### [What the exercise asks]
Lines containing the word "elastically" are the ones to copy from the records below.

Data excerpts:
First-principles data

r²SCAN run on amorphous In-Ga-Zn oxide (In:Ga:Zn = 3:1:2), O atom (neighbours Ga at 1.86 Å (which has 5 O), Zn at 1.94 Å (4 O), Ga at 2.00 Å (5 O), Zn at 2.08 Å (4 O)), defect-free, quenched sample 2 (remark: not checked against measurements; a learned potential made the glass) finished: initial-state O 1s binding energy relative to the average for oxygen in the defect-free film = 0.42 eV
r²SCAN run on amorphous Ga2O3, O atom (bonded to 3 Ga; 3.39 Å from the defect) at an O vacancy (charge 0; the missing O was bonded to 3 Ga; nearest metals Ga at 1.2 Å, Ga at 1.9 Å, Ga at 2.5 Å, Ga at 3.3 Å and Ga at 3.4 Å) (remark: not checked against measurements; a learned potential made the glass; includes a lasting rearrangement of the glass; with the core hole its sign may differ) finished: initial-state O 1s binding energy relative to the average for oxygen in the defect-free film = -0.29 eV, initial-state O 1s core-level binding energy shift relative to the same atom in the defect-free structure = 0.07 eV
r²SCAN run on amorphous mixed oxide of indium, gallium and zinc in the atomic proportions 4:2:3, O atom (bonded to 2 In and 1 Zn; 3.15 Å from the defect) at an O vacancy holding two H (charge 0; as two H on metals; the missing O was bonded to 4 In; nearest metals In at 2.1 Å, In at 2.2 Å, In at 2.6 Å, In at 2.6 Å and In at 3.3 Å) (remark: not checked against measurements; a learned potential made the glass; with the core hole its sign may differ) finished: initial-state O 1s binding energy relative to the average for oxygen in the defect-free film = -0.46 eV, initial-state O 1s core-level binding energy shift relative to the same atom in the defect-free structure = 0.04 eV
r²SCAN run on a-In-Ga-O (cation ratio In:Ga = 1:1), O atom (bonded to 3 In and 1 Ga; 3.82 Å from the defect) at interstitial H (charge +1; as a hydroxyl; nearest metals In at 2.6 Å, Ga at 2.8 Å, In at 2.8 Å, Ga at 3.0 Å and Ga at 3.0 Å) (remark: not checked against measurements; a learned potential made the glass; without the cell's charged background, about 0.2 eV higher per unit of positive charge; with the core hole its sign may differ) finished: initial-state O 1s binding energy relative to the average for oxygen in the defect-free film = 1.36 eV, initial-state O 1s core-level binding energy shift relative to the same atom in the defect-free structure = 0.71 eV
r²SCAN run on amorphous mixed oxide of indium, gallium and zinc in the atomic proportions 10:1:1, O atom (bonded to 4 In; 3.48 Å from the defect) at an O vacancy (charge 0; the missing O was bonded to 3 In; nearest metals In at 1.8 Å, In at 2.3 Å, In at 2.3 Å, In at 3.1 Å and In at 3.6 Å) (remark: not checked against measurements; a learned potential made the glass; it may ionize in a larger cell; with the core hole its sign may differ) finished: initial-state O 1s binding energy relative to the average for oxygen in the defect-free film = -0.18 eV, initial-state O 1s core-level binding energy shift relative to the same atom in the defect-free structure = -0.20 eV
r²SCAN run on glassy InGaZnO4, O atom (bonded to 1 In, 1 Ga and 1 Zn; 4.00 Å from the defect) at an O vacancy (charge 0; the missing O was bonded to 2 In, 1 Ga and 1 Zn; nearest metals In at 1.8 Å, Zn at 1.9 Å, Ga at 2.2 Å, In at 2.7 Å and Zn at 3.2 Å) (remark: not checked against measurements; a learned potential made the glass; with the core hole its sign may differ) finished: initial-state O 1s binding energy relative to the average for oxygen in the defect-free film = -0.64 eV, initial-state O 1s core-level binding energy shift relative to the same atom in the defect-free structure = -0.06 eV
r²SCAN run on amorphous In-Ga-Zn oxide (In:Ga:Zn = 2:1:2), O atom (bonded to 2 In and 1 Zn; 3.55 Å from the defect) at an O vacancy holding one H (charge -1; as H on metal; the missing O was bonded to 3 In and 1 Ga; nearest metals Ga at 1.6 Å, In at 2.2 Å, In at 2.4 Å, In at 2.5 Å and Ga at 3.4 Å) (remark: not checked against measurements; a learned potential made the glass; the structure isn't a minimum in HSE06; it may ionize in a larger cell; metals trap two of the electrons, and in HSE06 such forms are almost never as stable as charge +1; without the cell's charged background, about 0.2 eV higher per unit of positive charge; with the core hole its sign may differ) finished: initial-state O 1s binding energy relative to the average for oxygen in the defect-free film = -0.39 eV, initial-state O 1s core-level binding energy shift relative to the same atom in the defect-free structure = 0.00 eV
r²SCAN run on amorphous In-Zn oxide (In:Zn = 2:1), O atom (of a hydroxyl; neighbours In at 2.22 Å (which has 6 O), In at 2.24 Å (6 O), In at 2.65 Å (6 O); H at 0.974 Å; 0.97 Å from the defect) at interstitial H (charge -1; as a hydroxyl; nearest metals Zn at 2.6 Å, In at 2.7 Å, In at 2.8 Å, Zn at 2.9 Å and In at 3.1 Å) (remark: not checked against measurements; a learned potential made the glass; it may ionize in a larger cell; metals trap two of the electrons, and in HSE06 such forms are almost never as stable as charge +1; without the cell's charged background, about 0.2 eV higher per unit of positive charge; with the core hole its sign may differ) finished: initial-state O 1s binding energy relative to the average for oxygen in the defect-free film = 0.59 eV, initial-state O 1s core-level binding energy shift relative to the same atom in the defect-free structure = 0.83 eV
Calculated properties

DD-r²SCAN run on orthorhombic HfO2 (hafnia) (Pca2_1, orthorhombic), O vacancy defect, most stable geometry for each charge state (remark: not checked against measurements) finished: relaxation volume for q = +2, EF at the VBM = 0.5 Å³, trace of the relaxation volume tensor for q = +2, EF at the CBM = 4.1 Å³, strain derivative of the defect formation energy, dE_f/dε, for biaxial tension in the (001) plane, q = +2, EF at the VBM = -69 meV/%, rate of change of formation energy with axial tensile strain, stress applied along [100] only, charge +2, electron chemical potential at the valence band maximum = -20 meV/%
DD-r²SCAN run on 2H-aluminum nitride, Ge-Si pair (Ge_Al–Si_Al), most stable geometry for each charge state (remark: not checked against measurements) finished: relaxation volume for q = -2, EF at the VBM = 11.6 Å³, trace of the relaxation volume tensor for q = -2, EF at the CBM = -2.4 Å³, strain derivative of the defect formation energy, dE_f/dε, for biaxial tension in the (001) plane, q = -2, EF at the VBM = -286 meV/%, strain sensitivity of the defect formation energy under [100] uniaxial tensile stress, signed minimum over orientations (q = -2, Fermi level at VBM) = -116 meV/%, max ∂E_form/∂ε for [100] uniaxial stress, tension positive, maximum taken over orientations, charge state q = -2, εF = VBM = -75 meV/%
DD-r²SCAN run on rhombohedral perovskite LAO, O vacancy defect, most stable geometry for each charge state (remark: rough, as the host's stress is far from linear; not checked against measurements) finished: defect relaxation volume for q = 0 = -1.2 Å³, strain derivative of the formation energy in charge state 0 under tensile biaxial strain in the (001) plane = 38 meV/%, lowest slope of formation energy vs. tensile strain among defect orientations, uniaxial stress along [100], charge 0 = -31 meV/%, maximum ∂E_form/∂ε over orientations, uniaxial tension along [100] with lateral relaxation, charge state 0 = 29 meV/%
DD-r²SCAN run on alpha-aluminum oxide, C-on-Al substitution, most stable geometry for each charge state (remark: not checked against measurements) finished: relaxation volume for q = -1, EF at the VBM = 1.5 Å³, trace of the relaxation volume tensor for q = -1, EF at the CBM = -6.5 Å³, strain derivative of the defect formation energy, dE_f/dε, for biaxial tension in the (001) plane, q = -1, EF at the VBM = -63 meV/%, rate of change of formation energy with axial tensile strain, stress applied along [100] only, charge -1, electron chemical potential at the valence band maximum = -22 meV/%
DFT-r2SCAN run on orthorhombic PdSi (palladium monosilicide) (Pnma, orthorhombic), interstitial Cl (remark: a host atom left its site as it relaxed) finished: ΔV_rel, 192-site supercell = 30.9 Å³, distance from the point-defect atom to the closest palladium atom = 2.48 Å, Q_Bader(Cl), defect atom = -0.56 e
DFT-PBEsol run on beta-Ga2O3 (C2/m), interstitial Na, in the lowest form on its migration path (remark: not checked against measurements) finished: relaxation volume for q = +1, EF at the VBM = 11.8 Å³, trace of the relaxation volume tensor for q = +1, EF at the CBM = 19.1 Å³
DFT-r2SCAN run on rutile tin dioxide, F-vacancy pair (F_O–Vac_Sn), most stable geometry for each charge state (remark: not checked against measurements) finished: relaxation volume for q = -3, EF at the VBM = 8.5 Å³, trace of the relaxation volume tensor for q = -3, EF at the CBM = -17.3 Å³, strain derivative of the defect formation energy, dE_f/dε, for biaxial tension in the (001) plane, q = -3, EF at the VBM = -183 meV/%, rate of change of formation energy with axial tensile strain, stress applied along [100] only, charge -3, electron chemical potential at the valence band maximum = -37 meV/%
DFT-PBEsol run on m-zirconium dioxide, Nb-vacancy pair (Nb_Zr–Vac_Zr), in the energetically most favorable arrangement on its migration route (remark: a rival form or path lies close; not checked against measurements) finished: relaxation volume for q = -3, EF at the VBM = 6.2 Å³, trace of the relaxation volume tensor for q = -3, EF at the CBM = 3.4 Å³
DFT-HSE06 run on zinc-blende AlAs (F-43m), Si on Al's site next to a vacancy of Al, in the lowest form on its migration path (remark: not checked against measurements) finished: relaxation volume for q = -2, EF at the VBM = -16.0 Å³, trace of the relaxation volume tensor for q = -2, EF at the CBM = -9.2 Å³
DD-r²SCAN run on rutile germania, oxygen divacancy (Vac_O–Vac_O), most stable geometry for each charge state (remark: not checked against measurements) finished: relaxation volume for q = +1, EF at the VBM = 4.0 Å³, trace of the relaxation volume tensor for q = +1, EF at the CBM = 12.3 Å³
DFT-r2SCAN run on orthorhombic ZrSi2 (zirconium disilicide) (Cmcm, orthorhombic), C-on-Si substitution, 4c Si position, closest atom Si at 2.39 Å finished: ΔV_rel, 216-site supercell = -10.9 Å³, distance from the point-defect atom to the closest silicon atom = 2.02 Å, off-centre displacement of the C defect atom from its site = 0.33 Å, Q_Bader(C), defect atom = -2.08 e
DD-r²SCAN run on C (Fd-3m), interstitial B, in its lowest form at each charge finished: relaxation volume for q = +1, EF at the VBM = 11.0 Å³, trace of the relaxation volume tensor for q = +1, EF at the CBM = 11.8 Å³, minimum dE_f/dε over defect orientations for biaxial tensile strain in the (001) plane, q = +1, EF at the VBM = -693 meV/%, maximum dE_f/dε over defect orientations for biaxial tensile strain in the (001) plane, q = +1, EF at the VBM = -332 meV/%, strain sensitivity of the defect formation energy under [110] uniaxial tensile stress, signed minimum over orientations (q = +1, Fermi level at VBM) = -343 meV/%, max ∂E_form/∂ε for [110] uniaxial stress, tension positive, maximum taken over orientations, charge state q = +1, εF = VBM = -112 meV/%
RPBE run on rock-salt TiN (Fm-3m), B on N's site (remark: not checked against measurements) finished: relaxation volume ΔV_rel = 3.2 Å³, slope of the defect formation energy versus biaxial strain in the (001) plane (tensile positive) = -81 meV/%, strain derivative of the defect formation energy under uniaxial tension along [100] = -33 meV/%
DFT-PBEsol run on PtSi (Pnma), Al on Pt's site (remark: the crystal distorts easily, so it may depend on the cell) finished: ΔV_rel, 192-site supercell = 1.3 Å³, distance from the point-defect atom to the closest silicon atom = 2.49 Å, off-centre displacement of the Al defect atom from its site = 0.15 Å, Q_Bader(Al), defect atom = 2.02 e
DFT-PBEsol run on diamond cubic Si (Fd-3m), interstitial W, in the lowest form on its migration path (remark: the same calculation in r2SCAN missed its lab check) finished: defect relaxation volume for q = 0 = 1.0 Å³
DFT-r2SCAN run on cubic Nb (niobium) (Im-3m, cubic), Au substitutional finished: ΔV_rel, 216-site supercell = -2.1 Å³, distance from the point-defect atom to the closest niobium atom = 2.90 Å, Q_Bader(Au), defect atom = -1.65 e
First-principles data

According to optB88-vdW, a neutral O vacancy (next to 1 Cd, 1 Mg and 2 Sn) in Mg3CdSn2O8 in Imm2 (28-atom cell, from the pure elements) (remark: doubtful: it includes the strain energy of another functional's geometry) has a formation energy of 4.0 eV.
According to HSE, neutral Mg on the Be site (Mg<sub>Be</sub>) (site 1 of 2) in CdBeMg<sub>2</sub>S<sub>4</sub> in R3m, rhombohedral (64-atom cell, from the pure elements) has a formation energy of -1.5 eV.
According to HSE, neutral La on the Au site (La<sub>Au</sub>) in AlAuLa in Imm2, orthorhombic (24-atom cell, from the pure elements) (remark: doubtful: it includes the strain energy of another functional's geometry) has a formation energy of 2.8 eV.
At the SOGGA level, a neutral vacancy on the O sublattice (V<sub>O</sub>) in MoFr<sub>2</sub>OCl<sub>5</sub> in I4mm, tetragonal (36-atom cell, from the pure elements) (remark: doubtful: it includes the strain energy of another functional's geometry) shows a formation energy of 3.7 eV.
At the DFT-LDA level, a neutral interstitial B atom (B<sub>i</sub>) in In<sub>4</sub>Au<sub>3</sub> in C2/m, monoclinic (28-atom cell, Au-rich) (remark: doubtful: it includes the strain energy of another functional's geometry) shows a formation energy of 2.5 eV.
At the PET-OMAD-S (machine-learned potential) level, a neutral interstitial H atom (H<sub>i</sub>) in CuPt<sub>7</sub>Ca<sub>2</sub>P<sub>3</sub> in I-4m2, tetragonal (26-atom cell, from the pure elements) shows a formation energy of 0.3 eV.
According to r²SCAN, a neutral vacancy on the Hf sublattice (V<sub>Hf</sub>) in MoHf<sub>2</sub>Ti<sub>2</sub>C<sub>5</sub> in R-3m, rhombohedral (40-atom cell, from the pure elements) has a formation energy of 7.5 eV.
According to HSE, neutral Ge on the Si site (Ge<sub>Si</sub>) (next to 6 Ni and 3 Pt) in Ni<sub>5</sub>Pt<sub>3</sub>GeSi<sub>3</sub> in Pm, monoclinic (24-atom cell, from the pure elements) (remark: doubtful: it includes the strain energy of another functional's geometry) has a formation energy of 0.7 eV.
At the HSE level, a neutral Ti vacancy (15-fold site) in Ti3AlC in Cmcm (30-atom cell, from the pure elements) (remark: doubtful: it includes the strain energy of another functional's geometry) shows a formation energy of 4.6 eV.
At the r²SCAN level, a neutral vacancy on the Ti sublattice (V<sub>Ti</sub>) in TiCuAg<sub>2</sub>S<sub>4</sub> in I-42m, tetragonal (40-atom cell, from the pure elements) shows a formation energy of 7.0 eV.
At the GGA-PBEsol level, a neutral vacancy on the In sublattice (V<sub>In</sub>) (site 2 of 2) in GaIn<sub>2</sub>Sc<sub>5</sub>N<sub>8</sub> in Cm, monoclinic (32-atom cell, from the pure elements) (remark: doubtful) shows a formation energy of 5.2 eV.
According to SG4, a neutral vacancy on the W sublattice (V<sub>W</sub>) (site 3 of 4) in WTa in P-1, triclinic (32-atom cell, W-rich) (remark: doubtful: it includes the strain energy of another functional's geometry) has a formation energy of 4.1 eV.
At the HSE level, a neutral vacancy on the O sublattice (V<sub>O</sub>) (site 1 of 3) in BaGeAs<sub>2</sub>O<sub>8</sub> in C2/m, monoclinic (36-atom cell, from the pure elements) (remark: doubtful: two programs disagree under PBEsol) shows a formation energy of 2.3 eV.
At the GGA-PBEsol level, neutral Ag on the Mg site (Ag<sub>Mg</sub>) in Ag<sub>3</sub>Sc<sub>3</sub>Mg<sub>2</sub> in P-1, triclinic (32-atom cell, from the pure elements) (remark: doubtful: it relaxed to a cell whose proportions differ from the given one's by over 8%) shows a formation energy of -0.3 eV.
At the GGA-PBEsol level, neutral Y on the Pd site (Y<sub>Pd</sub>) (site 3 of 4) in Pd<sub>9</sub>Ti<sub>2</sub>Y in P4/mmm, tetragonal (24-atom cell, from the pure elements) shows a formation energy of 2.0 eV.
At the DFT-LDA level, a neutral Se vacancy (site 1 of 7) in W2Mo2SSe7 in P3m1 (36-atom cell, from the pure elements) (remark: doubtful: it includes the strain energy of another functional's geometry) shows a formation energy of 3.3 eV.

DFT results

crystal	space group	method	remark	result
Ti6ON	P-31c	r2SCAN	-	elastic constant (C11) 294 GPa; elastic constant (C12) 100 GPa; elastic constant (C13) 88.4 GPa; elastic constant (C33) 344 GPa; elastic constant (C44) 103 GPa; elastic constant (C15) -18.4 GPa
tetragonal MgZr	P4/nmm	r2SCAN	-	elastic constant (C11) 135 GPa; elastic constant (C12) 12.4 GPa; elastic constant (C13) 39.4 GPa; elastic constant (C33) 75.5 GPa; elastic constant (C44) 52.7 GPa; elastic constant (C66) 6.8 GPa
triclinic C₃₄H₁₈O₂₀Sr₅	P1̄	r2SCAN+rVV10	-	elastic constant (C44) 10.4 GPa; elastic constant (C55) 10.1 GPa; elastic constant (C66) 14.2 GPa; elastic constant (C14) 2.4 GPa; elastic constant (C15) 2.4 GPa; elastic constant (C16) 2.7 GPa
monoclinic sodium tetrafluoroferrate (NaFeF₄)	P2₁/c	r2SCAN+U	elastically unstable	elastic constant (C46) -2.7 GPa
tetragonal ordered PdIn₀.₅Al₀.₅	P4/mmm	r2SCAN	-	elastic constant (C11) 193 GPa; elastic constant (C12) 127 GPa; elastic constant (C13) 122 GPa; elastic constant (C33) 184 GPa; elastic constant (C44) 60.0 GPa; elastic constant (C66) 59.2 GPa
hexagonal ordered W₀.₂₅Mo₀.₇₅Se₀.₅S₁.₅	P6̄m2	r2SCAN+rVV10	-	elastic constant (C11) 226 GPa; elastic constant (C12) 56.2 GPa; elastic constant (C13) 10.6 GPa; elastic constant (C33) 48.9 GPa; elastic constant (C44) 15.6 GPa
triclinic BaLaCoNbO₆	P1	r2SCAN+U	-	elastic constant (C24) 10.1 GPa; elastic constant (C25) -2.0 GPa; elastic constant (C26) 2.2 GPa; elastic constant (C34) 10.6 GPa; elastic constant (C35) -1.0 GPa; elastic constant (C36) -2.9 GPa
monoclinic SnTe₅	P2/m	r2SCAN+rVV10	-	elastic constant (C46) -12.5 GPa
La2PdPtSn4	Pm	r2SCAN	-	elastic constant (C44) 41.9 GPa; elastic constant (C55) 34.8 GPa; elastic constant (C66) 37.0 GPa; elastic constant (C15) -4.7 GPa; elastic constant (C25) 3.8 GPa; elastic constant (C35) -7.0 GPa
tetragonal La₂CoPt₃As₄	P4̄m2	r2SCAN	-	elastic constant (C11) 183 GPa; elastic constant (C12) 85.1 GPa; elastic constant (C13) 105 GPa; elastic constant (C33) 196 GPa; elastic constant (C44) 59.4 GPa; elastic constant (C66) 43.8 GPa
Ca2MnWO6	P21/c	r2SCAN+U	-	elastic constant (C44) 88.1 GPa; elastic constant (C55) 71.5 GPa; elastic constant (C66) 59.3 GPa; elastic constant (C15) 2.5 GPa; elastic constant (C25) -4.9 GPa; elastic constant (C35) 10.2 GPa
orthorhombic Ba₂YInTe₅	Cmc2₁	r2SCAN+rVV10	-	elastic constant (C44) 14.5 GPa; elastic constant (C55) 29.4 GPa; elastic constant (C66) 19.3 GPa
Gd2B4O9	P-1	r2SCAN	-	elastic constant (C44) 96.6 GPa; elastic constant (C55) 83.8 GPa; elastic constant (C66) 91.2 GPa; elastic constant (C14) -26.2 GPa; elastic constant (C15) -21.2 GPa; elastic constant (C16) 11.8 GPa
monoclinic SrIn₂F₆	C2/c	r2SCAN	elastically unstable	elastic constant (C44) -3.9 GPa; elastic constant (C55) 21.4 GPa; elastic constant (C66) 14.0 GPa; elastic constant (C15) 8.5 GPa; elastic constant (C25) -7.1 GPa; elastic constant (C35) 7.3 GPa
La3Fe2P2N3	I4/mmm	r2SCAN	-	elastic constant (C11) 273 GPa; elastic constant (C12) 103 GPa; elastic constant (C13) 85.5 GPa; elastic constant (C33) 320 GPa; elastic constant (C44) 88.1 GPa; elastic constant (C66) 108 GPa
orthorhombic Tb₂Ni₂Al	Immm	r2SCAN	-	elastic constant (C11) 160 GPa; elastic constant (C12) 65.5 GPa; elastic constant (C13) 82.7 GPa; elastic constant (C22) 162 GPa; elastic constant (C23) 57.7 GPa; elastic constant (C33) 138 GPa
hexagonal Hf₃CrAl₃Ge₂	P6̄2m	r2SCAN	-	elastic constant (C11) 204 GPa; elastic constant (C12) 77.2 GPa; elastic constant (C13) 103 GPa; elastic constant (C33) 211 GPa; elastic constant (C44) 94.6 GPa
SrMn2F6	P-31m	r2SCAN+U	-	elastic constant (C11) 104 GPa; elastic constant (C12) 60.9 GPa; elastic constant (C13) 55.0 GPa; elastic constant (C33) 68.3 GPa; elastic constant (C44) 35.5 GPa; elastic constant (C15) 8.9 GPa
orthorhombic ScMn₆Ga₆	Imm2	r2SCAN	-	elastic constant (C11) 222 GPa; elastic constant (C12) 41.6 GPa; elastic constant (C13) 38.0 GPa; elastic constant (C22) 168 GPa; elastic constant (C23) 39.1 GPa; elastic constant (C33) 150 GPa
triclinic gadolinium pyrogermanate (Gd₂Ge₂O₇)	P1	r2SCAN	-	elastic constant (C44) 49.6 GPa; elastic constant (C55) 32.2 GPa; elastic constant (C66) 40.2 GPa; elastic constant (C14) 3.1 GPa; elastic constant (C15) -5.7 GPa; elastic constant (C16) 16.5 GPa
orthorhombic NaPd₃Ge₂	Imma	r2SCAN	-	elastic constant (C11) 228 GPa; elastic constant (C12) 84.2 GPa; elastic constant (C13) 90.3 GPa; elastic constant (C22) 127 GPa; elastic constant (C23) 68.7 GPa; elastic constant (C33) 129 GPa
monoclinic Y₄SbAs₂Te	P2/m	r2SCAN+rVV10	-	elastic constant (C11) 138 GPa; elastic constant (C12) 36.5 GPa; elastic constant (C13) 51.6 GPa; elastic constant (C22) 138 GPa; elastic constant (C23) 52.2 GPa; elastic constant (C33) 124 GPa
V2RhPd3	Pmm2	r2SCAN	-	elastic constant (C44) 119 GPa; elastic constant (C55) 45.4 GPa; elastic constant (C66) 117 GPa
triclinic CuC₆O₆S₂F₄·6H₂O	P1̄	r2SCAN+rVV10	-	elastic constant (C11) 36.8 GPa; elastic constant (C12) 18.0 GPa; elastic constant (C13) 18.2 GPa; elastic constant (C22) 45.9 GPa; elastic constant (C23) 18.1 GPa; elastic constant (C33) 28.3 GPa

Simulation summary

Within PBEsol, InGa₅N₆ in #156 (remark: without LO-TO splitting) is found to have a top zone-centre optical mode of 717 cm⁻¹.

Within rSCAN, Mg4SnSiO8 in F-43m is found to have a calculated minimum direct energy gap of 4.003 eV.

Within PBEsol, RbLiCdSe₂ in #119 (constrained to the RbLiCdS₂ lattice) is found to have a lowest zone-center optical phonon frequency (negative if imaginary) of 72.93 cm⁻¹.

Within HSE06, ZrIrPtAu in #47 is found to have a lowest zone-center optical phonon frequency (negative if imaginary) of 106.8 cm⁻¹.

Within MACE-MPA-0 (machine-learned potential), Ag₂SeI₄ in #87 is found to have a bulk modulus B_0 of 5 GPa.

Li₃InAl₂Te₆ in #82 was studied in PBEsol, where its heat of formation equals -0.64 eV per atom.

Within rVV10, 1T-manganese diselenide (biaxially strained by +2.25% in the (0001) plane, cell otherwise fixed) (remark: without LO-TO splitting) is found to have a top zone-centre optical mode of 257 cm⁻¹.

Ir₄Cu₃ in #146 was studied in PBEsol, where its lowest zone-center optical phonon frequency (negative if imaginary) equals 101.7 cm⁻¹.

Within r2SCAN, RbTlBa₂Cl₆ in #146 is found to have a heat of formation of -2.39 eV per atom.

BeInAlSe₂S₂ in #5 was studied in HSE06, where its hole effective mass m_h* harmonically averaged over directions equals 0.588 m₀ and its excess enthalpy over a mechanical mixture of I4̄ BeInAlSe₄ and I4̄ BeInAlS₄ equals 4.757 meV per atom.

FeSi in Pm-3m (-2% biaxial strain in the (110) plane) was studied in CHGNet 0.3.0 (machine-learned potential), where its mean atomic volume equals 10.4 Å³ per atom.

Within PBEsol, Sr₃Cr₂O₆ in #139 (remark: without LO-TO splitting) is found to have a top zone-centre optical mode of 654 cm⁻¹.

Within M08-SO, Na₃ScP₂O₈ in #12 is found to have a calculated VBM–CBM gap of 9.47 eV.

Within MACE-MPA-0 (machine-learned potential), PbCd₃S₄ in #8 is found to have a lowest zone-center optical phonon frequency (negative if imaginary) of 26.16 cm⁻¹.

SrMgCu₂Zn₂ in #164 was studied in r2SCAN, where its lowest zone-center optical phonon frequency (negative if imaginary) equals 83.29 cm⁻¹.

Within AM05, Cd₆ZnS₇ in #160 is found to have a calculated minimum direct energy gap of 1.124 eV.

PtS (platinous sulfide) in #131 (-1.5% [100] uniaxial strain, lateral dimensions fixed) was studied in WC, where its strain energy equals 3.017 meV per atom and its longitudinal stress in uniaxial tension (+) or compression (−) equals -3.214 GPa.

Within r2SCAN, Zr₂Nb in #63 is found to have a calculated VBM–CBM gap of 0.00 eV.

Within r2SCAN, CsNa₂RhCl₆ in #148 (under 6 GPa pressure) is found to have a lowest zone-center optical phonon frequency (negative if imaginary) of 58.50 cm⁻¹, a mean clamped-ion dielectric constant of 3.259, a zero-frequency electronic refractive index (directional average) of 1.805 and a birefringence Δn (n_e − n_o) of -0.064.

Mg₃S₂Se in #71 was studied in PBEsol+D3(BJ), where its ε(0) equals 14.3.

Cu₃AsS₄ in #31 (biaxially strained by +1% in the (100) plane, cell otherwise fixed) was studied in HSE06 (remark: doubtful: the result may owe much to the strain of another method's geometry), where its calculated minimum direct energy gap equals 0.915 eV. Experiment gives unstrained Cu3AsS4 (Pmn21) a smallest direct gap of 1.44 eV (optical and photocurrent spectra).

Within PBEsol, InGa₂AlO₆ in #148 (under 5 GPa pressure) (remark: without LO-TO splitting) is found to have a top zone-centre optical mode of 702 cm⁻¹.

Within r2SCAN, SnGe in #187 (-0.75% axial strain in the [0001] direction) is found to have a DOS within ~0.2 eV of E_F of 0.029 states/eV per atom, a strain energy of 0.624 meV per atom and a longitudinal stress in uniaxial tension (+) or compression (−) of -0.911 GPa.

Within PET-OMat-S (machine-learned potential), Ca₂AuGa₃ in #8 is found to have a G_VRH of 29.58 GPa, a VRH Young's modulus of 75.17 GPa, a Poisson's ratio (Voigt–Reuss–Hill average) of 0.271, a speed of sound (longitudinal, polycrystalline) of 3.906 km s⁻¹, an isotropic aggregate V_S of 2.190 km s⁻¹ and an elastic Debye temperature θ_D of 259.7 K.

### [Expected answer]
monoclinic sodium tetrafluoroferrate (NaFeF₄)	P2₁/c	r2SCAN+U	elastically unstable	elastic constant (C46) -2.7 GPa
monoclinic SrIn₂F₆	C2/c	r2SCAN	elastically unstable	elastic constant (C44) -3.9 GPa; elastic constant (C55) 21.4 GPa; elastic constant (C66) 14.0 GPa; elastic constant (C15) 8.5 GPa; elastic constant (C25) -7.1 GPa; elastic constant (C35) 7.3 GPa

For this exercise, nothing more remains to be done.